The likelihood function of the target vector \(\varvec{x}_t\) could be expressed as

$$\begin{aligned} \begin{aligned} p(\varvec{x}_t|\varvec{w},\sigma ^2)=(2\pi )^{-N/2}\sigma ^{-N}\exp \left\{ -\frac{{\parallel \varvec{x}_t-\varvec{N}_{l}\varvec{w}\parallel }^{2}}{2\sigma ^2} \right\} \end{aligned} \end{aligned}$$
(11)

Directly estimating the weight coefficients \(\varvec{w}\) and variance \(\sigma ^2\) using maximum likelihood easily leads to over-fitting. To solve this issue, the prior distribution of \(\varvec{w}\) is incorporated into the estimation of \(\varvec{w}\).

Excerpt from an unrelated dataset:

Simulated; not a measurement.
{"formula": "Rb3OF", "space_group": "C2/c", "property": "refractive index and optical absorption", "method": {"name": "r²SCAN+rVV10 by independent particles, moved to HSE06's gap, without excitons, local fields, phonons or spin–orbit coupling", "program": "dft", "known_error": "In our tests on 54 crystals with direct gaps over 1.2 eV, it missed the refractive index measured below the gap by 3% on average, while Abbe numbers were about a quarter too high, and absorption near the edge was often only half the measured."}, "notes": ["The onsets share the error of HSE06's gap. In our tests on 150 semiconductors to which it gave 1 to 4 eV, HSE06 missed the measured gap by 0.3 eV on average, and was up to about 1 eV too narrow in ionic ones."], "caution": "Some of these results are doubtful; see the notes after them.", "structure": {"cell": {"a": 13.136, "b": 12.153, "c": 7.19, "beta": 97.46}, "sites": [["Rb", "8f", 0.1232, 0.0666, 0.1286], ["Rb", "8f", 0.1258, 0.2331, 0.5761], ["Rb", "8f", 0.1415, 0.4227, 0.1947], ["O", "8f", 0.2428, 0.4202, 0.5358], ["F", "4e", 0, 0.2522, 0.25], ["F", "4e", 0, 0.9049, 0.25]], "relaxed_in": "r²SCAN+rVV10", "starting_structure": "a calculated one from the Alexandria database"}, "values": {"refractive_index_at_long_wavelengths": 1.69, "electronic_permittivity": 2.86, "refractive_index_at_589_nm": 1.91, "refractive_index_at_589_nm_by_polarisation": {"along b": 1.76, "at 15° from c": 1.9, "at 23° from a": 2.06}, "birefringence_at_long_wavelengths": 0.098, "birefringence_at_589_nm": 0.303, "abbe_number": null, "onset_of_direct_absorption_at_1_per_μm_eV": 1.75, "onset_above_band_gap_eV": 0.2, "onset_of_direct_absorption_at_10_per_μm_eV": 2.25, "direct_absorption_at_589_nm_per_μm": 7.6, "efficiency_of_an_ideal_solar_cell_0.5_μm_thick_by_direct_absorption_percent": 24.6}, "ground_state": {"method": "r²SCAN+rVV10", "program": "dft", "energy_above_hull_meV_per_atom": 74, "magnetic_order": "none"}, "notes_on_the_results": {"notes": ["Every transition is moved up by 0.91 eV, which makes the least direct gap 1.54 eV, as in HSE06. That is also its band gap.", "The transition across r²SCAN+rVV10's least direct gap, at Γ, is forbidden or nearly so: its Kane energy 2|p|²/m is under 0.01 eV. No transition at that point up to 3.0 eV higher has a mean Kane energy of 1 eV.", "Some polarisation reaches 1 per μm at 1.72 eV, and at 1.96 eV all of them do, a spread of 0.24 eV. The first polarisation lies at 6° from c and the last along a, 78° apart.", "Up to 9 eV, the mean ε₂, smoothed by 0.1 eV, has peaks of 1.6 at 2.3 eV, 0.73 at 4.8 eV and 1.1 at 5.9 eV.", "Light of 589 nm lies above the direct gap, so the index there is the real part of a complex one, which we haven't tested and which can change fast with the wavelength. The mean index doesn't rise from 656 nm to 486, where it is 1.96 and 1.60, so it has no Abbe number.", "Sunlight (AM1.5G) offers 27.4 mA/cm² above the band gap of 1.54 eV, of which a film 500 nm thick on a mirror, with no reflection at its front, absorbs 21.5. With only the radiative loss of a perfect absorber with that gap, a film's efficiency would be 24.6%. That is as uncertain as the absorption near the edge.", "The shift exceeds the gap that it corrects, so the strength of the absorption near the edge is uncertain.", "The remaining notes are on the crystal's structure and ground state.", "At its size, the gap in r²SCAN+rVV10 is typically 20 to 40% too narrow, by our tests, and can be under half the real one."]}, "run_times": {"this_property": ["HSE06 single point with band energies (20 atoms, 36 k-points, bands at 5 k-points): 39 s on 32 vCPUs (Intel Xeon).", "r²SCAN+rVV10 single point with independent-particle optics (20 atoms, 64 k-points, 181 bands, k·p interpolation between the k-points): 47 s on 16 vCPUs (Intel Xeon).", "r²SCAN+rVV10 single point with independent-particle optics (20 atoms, 64 k-points, 1 k-point for the optics, 32 empty bands): 32 s on 16 vCPUs (Intel Xeon).", "Together these used 42 vCPU-minutes."]}}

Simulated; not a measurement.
{"formula": "ZrNi6Ga", "space_group": "P4/mmm", "property": "electron–phonon coupling and superconductivity", "method": {"name": "An attempt at harmonic phonons and their coupling to the electrons by linear response in r²SCAN, without spin–orbit coupling, and then at the isotropic Eliashberg equations, with an assumed μ* of 0.13, the conventional value (arXiv:cond-mat/9604124), which we take at the phonons' root mean square energy", "program": "dft", "known_error": "In our tests on 39 superconductors it gave 0.3 to 5.5 times the measured transition temperature, and typically 1.3 times, on 20 its λ was typically 1.5 times the value inferred from experiment, and a few metals that hardly superconduct, or don't, got transitions of up to 12 K."}, "notes": ["The DFT code relaxed the crystal again in r²SCAN, where its volume is the same. Linear response gave its harmonic phonons and their coupling to the electrons, on a mesh that stands for a supercell 11 Å wide. The electrons' smearing of 0.4 eV, with which the phonons were calculated, can hide a weak charge-density wave. For the sums over the Fermi surface, the phonons and their coupling were interpolated onto a much denser mesh."], "caution": "Some of these results are doubtful; see the notes after them.", "structure": {"cell": {"a": 3.673, "c": 7.071}, "sites": [["Zr", "1a", 0, 0, 0], ["Ni", "1c", 0.5, 0.5, 0], ["Ni", "1d", 0.5, 0.5, 0.5], ["Ni", "4i", 0, 0.5, 0.2654], ["Ga", "1b", 0, 0, 0.5]], "relaxed_in": "r²SCAN", "starting_structure": "a guess, made by putting other elements into another crystal's structure, and relaxing or resizing it with learned potentials"}, "values": {"electron_phonon_coupling_lambda": null, "superconducting_temperature_K": null}, "ground_state": {"method": "r²SCAN", "program": "dft", "energy_above_hull_meV_per_atom": 8, "magnetic_order": "ferromagnetic"}, "notes_on_the_results": {"notes": ["No value is given. The ground state has moments, which a run in PBEsol didn't keep, and this calculation is of the crystal without them.", "The run's numbers follow all the same. They may be far off.", "Coupling: λ = 0.12, with 0.62 states per eV per atom at r²SCAN's Fermi level. The phonons that couple have a logarithmic mean of 16.9 meV and a root mean square of 20.0 meV, so λ⟨ω²⟩ = 49 meV². That product goes inversely as the mass of the atoms that move, so it weighs light atoms most, and compares the strength of scattering only between crystals of like masses. The highest phonon is 34.6 meV.", "Phonons under 18.3 meV give half of λ. By wavevector, the 39% of the zone that couples most strongly gives half. The three lowest of the 24 branches give 36%. By the atoms that move, Zr gives 0.02, Ni gives 0.09 and Ga gives 0.02.", "Transition: the isotropic Eliashberg equations give none down to 0.1 K with an assumed repulsion of μ* = 0.13, or even 0.10.", "The coupling makes the electrons 1 + λ = 1.12 times as heavy, and with that their heat capacity over the temperature is γ = 13.18 mJ/(mol K²) per formula unit. The bands alone give a plasma energy of E = 3.1 eV and a Fermi speed of v = 0.26 × 10⁶ m/s, in the mean over directions. With no isotropic transition, no gap, penetration depth or coherence length is given.", "With an eighth of the points on the mesh for the Fermi surface, λ comes out 1% higher. The full mesh's density of states is within 3% of the converged one. The phonons' own mesh wasn't refined. At q = (0.5, 0, 0), q = (0.5, 0, 0.5), q = (0.5, 0.5, 0) and q = (0.5, 0.5, 0.5) in the reciprocal axes of the cell that is given, where a distortion would double the primitive cell, the phonons are merely interpolated, so an instability there could be missed.", "The remaining notes are on the crystal's structure and ground state.", "DFT often gives a metal weak moments that the real one lacks, so this one's may not be real."]}, "run_times": {"this_property": ["r²SCAN single point, 2 runs (8 atoms): 6 s (100 k-points) and 19 s (968 k-points) on 4 vCPUs (Intel Xeon).", "r²SCAN relaxation (8 atoms, 384 k-points, 4 steps): 17 s on 4 vCPUs (Intel Xeon).", "r²SCAN DFPT electron–phonon coupling with its ground state, Boltzmann resistivity and Eliashberg equations (8 atoms, 486 k-points, 18-point q-mesh, 9,216-point fine k- and q-mesh): 19 min on 60 vCPUs (Intel Xeon).", "Together these used 19 vCPU-hours."]}}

The prior distribution of \(\varvec{w}\) is assumed to be a zero-mean Gaussian distribution with variance of \(\alpha _k^{-1}\) as

$$\begin{aligned} \begin{aligned} p(\varvec{w}|\varvec{\alpha })=(2\pi )^{-K/2}\prod _{k=1}^{K}\sqrt{\alpha _k}\exp \left( -\frac{\alpha _{k}\varvec{w}_{k}^2}{2}\right) \end{aligned} \end{aligned}$$
(12)

Using the Bayesian formula, the weight coefficients posterior \(p(\varvec{w}|\varvec{x}_t,\varvec{\alpha },\sigma ^2)\) can be written as

$$\begin{aligned} p(\varvec{w}|\varvec{x}_t,\varvec{\alpha },\sigma ^2) =\frac{p(\varvec{x}_t|\varvec{w},\sigma ^2)p(\varvec{w}|\varvec{\alpha })}{p(\varvec{x}_t|\varvec{\alpha },\sigma ^2)} \end{aligned}$$
(13)

Substituting Eqs. (11) and (12) into (13), and after some manipulations, one can get

$$\begin{aligned} p(\varvec{w}|\varvec{x}_t,\varvec{\alpha },\sigma ^2) =(2\pi )^{-N/2}\left| \varvec{\Sigma } \right| ^{-\frac{1}{2}}\exp \left\{ -\frac{{\parallel \varvec{w}-\varvec{\mu }\parallel }^{2}}{2\varvec{\Sigma }} \right\} \end{aligned}$$
(14)

by ignoring the denominator of Eq. (13). In Eq. (14)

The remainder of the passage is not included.